**What is expected:** I need the lines below from the one with "GGA-PBEsol predicts that Cs2LiCrH6" down to the one with "GGA-PBEsol gives Cd2SnSTeSe" reproduced exactly, both ends included, and nothing else.

Stored items
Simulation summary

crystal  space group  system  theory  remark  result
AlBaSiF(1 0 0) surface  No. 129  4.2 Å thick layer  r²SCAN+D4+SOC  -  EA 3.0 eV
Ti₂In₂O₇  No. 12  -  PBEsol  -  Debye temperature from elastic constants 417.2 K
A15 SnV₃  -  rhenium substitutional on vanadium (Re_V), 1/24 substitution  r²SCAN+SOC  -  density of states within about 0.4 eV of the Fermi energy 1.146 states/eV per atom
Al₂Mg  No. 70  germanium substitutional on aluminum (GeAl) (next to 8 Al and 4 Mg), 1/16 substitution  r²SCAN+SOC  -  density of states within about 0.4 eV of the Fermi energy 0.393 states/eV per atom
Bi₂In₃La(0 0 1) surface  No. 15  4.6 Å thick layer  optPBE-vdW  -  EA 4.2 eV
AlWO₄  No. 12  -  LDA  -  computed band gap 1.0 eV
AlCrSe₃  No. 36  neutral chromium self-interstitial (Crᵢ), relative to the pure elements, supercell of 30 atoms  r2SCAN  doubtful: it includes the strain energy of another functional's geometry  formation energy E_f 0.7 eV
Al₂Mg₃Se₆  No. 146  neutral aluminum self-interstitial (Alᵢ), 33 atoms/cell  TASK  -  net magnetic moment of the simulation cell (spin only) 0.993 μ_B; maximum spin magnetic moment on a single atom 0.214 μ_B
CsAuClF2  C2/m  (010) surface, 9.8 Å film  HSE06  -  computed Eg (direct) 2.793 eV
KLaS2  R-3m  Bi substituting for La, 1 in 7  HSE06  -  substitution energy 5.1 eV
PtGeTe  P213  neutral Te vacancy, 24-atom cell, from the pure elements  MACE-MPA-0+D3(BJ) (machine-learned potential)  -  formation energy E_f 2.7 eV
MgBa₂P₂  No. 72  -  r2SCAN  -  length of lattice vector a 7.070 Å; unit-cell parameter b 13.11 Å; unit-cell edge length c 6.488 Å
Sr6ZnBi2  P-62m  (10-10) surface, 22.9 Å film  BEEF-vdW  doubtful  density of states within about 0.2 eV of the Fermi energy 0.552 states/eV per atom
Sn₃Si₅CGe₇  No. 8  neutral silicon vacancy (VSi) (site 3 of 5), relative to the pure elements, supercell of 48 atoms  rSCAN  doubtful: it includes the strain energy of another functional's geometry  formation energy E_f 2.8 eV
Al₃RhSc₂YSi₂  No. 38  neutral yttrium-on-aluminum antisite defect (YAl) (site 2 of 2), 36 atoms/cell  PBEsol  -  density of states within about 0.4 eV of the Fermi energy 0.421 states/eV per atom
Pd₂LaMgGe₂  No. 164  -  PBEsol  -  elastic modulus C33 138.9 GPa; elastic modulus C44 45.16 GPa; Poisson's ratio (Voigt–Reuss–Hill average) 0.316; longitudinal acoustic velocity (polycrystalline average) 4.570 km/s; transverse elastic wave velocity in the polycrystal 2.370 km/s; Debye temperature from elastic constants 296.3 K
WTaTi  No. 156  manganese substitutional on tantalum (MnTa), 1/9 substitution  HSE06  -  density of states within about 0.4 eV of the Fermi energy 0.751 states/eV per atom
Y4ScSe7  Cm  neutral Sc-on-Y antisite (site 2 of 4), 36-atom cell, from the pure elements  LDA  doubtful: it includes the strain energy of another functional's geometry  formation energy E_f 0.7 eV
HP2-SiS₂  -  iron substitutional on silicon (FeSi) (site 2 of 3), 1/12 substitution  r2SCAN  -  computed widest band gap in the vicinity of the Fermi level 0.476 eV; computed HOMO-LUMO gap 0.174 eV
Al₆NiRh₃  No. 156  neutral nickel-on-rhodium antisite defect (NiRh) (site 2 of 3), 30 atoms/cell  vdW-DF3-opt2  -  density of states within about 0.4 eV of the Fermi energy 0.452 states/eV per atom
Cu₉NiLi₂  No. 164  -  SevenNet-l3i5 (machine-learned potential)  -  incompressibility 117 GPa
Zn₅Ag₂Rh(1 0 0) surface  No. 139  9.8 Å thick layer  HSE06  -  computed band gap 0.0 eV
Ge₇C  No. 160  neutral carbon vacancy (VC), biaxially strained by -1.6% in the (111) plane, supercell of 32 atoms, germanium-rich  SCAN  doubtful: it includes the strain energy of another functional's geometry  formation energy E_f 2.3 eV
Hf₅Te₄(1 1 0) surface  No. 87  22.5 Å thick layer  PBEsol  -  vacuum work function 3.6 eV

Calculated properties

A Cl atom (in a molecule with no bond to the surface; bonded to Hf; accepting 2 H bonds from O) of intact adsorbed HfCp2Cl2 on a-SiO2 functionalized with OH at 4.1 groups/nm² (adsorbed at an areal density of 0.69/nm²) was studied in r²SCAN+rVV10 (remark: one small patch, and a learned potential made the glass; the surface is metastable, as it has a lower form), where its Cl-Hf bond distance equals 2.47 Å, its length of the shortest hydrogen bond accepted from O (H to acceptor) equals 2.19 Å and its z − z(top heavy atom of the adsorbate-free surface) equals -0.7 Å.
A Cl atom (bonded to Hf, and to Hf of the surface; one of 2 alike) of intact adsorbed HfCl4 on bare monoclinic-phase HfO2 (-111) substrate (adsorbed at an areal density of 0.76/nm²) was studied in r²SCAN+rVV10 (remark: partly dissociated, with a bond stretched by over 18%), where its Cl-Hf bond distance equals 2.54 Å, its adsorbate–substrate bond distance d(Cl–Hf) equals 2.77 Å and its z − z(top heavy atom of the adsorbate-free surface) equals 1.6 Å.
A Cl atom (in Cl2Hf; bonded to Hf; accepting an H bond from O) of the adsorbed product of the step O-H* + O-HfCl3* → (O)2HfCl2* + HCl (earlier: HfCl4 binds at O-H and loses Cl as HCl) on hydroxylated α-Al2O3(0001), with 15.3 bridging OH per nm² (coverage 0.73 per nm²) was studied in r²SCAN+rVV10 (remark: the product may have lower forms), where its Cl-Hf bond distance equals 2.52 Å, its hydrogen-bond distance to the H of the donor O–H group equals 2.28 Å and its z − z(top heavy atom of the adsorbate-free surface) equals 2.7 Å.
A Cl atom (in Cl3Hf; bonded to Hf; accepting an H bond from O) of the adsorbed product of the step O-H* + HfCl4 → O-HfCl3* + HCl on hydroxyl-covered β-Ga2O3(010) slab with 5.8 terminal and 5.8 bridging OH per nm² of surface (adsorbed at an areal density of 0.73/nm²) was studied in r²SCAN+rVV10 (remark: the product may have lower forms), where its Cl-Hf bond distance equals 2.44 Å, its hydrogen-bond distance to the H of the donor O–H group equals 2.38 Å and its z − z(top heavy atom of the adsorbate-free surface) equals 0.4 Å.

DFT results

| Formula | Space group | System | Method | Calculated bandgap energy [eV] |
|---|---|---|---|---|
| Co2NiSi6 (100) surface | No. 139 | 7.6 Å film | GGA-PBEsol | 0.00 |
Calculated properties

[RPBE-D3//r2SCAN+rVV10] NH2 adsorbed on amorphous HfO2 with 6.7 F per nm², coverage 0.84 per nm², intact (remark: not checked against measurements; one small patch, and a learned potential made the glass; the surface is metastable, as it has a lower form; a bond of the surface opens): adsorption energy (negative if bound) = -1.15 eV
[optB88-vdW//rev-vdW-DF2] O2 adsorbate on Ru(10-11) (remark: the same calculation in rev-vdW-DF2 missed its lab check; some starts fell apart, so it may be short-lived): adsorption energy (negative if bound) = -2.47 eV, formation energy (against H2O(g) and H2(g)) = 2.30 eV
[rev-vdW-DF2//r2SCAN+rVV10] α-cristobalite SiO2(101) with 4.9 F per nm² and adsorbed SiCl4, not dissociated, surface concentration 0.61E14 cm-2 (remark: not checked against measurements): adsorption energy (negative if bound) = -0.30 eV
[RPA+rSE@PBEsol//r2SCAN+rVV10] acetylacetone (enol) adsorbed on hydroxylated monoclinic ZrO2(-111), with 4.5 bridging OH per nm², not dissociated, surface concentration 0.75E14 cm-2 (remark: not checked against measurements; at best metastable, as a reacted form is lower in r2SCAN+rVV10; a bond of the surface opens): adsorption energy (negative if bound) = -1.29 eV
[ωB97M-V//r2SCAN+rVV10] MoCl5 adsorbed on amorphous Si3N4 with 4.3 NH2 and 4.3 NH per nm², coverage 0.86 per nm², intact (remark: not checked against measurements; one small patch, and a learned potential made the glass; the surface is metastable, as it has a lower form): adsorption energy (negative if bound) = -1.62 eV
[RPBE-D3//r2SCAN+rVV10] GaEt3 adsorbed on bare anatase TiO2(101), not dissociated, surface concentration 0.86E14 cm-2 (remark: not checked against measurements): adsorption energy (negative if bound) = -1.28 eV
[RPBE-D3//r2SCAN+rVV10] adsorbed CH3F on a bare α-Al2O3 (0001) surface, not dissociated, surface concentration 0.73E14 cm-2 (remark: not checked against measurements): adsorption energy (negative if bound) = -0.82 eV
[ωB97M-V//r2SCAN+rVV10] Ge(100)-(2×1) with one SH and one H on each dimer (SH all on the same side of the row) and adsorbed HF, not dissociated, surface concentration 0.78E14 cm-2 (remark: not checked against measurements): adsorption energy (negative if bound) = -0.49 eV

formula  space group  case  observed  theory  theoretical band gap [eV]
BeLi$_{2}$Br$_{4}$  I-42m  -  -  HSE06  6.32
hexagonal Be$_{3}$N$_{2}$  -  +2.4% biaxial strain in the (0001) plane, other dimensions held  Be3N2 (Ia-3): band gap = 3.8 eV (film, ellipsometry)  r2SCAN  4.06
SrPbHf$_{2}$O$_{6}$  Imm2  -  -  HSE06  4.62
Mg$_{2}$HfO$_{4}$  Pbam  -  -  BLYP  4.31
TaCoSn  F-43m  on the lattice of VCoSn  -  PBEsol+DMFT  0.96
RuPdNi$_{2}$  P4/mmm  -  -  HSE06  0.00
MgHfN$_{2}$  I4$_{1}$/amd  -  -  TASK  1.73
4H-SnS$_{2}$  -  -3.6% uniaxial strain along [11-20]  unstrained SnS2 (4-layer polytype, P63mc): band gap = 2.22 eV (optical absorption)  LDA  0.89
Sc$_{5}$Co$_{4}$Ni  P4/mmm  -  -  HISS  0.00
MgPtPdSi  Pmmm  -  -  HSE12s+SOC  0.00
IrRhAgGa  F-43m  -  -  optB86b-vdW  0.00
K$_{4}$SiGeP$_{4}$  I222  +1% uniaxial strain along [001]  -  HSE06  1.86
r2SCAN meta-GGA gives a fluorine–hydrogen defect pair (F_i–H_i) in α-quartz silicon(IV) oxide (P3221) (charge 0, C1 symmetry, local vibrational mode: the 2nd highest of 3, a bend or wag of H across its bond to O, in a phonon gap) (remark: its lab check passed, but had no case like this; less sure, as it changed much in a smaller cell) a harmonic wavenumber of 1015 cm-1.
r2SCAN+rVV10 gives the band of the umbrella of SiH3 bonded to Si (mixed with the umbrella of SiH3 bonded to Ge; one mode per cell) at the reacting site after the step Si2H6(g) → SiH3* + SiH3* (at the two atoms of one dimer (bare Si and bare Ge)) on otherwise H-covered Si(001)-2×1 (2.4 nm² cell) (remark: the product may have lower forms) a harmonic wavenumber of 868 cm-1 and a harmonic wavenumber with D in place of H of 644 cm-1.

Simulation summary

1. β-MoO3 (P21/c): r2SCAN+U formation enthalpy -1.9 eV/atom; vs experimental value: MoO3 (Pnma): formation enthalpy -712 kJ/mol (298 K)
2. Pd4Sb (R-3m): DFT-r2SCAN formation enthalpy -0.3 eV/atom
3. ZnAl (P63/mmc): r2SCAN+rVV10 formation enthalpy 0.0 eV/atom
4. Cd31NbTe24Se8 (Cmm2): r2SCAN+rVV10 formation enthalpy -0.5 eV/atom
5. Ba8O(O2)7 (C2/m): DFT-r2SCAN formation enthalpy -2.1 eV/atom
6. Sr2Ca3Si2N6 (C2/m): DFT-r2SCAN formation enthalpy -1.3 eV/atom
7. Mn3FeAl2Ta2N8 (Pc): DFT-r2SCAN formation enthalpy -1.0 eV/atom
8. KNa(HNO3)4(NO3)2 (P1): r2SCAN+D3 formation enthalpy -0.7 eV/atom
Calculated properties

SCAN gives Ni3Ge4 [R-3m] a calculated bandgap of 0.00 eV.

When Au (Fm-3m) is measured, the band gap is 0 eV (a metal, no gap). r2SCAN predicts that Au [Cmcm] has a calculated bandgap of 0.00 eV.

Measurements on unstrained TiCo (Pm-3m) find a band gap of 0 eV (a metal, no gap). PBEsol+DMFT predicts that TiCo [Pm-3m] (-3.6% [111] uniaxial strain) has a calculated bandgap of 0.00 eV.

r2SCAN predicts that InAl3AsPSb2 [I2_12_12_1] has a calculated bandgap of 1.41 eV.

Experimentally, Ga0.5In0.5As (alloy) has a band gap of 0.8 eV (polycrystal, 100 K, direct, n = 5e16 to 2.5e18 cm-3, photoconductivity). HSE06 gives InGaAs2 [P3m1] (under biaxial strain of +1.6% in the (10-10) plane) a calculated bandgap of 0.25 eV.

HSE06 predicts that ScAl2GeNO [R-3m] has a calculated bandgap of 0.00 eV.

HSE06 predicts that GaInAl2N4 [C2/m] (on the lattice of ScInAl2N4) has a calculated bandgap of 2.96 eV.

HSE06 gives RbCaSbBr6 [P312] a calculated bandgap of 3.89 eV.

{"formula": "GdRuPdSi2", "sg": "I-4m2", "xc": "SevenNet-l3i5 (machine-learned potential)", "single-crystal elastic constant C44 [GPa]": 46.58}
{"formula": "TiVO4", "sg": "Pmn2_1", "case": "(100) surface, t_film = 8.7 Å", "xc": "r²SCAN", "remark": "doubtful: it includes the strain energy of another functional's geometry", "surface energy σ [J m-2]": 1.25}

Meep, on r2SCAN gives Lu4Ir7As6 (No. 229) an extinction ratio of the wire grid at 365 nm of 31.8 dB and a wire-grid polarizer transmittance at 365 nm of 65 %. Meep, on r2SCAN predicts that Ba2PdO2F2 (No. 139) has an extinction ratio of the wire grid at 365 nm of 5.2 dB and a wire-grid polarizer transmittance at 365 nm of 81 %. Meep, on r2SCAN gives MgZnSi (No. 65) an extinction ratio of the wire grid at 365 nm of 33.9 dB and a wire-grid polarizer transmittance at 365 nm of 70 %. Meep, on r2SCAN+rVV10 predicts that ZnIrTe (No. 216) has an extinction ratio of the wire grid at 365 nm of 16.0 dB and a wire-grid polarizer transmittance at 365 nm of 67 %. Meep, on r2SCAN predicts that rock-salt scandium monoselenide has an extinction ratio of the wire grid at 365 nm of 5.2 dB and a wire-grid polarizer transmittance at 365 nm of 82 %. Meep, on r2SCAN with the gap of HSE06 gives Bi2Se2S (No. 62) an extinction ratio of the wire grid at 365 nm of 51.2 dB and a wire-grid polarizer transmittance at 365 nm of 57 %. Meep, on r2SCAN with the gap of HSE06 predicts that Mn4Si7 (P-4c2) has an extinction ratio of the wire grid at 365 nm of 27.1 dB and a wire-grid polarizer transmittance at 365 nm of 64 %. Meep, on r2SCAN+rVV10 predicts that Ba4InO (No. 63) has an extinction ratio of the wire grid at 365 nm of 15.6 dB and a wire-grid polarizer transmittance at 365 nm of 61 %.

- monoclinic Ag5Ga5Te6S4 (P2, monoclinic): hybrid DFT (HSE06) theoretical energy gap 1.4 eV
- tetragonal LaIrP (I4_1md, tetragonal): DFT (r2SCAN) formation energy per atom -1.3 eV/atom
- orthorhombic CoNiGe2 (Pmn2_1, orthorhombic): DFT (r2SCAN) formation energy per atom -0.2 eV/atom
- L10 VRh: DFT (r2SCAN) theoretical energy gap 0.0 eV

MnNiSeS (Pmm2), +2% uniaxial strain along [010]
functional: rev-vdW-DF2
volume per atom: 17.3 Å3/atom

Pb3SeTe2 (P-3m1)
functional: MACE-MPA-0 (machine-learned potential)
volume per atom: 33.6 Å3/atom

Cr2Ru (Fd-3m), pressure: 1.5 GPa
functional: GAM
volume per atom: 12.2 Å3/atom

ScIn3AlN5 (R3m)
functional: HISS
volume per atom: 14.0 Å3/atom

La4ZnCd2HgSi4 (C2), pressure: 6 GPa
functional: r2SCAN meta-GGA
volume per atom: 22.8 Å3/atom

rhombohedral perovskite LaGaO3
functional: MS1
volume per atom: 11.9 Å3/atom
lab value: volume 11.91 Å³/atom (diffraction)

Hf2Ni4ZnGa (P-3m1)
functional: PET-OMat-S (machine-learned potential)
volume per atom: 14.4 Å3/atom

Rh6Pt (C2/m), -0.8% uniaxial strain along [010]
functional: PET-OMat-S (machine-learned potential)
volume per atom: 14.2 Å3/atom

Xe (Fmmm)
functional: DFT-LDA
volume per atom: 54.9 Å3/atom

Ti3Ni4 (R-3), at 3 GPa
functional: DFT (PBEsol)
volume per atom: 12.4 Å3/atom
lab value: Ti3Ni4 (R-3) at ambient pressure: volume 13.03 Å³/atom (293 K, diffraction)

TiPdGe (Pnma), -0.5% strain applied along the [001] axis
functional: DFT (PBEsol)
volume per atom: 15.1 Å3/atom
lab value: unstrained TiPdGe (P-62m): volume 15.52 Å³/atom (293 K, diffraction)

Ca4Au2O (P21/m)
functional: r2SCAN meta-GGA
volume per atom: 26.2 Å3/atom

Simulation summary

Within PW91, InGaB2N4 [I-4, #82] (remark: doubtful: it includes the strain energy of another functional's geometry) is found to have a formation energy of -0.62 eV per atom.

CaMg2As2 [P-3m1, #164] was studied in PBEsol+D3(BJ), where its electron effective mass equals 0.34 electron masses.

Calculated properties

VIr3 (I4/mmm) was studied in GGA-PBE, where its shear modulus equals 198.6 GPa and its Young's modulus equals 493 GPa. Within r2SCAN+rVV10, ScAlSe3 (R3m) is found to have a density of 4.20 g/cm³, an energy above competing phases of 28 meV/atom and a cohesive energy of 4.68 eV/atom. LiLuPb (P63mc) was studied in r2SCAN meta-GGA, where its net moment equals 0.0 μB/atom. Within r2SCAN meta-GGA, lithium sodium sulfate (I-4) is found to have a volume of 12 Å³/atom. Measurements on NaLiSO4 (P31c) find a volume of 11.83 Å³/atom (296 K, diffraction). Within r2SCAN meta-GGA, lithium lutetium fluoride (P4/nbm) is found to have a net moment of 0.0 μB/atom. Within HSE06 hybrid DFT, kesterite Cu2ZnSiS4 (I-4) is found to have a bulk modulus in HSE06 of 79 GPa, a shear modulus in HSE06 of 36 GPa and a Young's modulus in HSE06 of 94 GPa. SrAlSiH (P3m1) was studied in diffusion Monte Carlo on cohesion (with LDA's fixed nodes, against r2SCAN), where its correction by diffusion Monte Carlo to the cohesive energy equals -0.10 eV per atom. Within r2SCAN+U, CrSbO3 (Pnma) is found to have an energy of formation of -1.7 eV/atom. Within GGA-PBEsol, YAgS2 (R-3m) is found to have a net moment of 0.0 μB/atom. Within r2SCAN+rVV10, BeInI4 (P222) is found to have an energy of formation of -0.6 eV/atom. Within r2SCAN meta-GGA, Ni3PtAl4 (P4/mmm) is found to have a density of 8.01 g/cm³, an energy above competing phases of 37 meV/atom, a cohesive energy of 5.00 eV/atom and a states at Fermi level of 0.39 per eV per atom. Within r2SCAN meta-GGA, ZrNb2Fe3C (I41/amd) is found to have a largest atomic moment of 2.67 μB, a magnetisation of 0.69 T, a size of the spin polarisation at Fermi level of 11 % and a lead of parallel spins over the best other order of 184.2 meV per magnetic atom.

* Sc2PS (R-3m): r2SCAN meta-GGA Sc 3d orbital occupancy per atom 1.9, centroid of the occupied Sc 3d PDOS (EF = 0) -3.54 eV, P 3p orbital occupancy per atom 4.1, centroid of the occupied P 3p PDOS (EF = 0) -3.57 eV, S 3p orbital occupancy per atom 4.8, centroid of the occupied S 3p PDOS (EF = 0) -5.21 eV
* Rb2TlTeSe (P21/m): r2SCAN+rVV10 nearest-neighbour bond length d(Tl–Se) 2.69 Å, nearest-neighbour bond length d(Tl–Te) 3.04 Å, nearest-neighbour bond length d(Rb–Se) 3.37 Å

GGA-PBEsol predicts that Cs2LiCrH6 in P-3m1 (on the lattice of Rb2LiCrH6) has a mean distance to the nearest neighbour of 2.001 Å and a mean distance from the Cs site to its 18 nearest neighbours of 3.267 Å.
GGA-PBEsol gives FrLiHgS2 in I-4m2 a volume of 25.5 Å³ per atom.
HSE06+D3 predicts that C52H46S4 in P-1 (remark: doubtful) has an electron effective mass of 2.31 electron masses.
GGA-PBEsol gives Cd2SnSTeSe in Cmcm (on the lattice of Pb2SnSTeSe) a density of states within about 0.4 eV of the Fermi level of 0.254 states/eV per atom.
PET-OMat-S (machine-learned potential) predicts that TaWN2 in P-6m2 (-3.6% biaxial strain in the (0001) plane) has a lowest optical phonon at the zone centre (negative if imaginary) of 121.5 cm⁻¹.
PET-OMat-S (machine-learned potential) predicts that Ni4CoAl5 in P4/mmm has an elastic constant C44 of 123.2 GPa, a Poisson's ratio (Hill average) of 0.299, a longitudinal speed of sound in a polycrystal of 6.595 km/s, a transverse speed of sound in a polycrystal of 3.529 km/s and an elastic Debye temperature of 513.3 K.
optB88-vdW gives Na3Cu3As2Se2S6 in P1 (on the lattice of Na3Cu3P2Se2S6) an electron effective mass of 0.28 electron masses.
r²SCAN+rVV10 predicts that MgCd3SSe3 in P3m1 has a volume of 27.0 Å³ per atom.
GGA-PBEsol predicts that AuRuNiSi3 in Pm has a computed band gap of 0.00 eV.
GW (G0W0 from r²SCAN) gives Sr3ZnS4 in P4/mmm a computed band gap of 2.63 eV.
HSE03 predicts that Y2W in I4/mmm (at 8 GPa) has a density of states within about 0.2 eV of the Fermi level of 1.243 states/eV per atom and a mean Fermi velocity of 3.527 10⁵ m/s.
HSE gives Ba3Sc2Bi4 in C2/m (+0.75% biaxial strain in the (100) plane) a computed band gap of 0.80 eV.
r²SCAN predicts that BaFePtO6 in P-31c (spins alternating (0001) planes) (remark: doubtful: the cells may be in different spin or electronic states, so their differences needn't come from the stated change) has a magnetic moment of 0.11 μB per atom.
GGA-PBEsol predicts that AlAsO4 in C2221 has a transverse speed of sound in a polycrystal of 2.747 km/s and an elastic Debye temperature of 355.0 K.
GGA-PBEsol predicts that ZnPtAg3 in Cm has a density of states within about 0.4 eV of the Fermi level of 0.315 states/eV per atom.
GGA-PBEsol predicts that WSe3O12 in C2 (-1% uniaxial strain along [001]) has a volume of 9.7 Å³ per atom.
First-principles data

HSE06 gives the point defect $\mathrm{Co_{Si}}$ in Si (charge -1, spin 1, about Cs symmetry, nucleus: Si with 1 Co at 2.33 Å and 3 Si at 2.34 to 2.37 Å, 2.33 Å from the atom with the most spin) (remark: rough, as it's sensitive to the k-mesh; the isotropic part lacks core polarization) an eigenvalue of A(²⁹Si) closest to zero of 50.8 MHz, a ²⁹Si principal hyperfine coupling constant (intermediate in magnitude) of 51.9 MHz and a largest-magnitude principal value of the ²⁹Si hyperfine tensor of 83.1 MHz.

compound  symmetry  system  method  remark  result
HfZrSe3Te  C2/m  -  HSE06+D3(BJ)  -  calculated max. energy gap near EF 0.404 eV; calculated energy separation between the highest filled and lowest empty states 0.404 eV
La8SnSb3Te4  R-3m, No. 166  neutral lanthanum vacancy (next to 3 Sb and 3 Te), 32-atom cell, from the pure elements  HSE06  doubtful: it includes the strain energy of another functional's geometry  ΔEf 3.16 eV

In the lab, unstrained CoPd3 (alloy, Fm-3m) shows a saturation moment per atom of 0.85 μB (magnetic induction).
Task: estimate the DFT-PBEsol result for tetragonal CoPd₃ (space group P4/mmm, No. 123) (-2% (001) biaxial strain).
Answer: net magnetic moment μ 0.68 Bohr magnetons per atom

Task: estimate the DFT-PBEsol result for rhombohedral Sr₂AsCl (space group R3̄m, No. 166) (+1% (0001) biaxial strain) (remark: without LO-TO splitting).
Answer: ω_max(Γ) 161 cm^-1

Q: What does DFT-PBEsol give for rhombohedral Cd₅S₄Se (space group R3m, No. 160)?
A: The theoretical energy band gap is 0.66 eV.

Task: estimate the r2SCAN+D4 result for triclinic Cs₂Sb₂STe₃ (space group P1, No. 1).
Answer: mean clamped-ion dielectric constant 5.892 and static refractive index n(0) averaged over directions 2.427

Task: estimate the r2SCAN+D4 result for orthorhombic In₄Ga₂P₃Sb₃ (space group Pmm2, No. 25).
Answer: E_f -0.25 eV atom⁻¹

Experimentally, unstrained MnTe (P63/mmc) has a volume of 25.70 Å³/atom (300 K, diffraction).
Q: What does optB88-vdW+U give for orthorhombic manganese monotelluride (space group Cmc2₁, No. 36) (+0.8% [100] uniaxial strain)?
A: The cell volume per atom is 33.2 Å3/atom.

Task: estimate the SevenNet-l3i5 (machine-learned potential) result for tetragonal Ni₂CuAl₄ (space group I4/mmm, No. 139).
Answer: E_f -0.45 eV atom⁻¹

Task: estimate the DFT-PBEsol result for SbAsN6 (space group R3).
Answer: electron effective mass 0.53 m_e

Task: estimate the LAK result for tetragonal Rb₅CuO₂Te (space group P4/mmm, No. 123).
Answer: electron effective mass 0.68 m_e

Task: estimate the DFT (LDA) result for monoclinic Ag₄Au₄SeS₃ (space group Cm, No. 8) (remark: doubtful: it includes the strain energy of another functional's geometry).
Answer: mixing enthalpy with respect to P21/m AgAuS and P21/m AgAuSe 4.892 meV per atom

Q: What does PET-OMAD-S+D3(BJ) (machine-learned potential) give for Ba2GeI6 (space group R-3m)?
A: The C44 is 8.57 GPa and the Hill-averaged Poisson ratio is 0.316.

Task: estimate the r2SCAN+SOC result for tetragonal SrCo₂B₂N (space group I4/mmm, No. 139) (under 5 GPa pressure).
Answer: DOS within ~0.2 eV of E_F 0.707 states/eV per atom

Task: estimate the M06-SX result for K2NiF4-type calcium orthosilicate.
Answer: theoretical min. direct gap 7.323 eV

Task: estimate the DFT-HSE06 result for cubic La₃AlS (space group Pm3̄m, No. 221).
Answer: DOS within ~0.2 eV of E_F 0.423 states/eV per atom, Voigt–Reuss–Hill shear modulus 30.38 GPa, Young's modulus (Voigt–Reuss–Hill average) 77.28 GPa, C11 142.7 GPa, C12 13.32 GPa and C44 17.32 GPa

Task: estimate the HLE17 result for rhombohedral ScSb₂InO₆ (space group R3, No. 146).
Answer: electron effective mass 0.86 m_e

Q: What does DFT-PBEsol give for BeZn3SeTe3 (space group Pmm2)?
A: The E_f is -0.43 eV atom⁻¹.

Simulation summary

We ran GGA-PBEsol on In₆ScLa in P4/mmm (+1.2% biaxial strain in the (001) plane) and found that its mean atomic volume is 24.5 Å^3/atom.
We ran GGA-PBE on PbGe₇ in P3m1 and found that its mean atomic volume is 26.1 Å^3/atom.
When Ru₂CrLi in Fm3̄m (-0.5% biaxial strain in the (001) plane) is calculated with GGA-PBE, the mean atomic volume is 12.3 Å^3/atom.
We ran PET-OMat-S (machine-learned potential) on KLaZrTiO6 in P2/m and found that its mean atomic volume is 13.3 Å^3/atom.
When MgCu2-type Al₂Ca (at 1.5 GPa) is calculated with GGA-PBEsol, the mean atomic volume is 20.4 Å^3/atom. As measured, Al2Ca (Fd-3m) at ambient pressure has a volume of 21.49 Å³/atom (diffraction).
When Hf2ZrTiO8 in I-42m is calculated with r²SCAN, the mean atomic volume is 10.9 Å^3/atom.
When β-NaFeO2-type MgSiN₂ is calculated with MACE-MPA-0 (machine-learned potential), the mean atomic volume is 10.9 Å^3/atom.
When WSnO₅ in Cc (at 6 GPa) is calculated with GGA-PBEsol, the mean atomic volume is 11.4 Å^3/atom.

**Response to this exercise:**
GGA-PBEsol predicts that Cs2LiCrH6 in P-3m1 (on the lattice of Rb2LiCrH6) has a mean distance to the nearest neighbour of 2.001 Å and a mean distance from the Cs site to its 18 nearest neighbours of 3.267 Å.
GGA-PBEsol gives FrLiHgS2 in I-4m2 a volume of 25.5 Å³ per atom.
HSE06+D3 predicts that C52H46S4 in P-1 (remark: doubtful) has an electron effective mass of 2.31 electron masses.
GGA-PBEsol gives Cd2SnSTeSe in Cmcm (on the lattice of Pb2SnSTeSe) a density of states within about 0.4 eV of the Fermi level of 0.254 states/eV per atom.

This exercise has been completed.